EXERCISE DESCRIPTION
Using the passage on Clairault and the comet's return, answer the following:
(a) In what month and year did Clairault read his investigations to the Academy of Sciences?
(b) To how many days did subsequent calculations enable him to reduce the error?
(c) In which parts of their orbits are the motions of comets said to be comparatively slow?

Clairault read his investigations to the Academy of Sciences in November, 1758; and, in little more than a month afterwards, the comet made its appearance; and it reached its perihelion on the 13th of March, in the following year, being thirty days earlier than he had calculated. Subsequent calculations enabled him to reduce the error to nineteen days; and, though the calculations of the disturbing forces were only approximations, enough had been done to prove the return, and determine the orbit of one comet, and give every reason for concluding that all comets, being bodies of the same class, are subject to the same general laws as the planets, and only vary from each other in the proportion and magnitude of their orbits. There was one further confirmation; Clairault had calculated that the node of the comet's orbit, or the point in which it cut the plane of the orbit of the earth, would advance 2° 33' in absolute space, or 1° 29′ more than the equinoctial points, the precession of which, in the time of the comet's revolution, was 1° 4′; and observation gave exactly the same result, so that the only difficulty that remained in the doctrine of comets was in the estimation of the disturbances to which they are exposed from the other - bodies of the system, more especially in the parts of their orbits most remote from the sun, where their motions are comparatively slow.

SOURCE MATERIAL
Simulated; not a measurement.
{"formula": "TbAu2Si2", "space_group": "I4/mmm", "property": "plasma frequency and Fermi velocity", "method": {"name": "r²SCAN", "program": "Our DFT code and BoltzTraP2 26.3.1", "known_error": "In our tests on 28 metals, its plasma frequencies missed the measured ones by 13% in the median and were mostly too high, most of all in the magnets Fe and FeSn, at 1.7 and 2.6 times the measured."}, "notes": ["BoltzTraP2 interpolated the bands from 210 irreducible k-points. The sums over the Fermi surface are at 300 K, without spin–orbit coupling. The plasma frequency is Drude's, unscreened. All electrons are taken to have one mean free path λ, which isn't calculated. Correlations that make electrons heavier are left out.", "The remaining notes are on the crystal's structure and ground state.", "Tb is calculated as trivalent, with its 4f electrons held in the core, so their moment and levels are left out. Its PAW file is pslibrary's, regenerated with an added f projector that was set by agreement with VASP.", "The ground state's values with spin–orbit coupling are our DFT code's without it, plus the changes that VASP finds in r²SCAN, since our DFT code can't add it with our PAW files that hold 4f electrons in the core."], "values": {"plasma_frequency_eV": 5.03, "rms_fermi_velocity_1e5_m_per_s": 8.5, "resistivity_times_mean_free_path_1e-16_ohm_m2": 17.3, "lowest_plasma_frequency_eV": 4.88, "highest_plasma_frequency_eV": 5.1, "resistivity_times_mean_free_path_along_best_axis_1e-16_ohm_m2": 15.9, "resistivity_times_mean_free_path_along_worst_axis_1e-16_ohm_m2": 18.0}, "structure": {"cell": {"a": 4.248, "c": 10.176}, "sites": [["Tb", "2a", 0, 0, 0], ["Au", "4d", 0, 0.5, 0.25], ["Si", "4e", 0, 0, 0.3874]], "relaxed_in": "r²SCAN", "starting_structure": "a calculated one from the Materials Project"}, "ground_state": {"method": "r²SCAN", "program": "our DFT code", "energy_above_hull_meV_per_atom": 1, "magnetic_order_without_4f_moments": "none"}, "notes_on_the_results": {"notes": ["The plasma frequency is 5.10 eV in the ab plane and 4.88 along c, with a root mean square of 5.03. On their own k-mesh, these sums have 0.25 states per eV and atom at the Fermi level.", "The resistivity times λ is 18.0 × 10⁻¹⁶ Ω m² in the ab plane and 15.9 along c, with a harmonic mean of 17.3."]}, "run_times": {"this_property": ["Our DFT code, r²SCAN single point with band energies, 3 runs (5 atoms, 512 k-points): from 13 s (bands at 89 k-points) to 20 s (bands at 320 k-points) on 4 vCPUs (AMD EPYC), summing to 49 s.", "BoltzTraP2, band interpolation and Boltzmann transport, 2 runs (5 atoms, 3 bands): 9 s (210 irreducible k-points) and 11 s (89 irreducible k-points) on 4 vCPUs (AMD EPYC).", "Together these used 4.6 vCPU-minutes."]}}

ANSWER TO THE PROBLEM
(a) November, 1758.
(b) Nineteen days.
(c) In the parts most remote from the sun.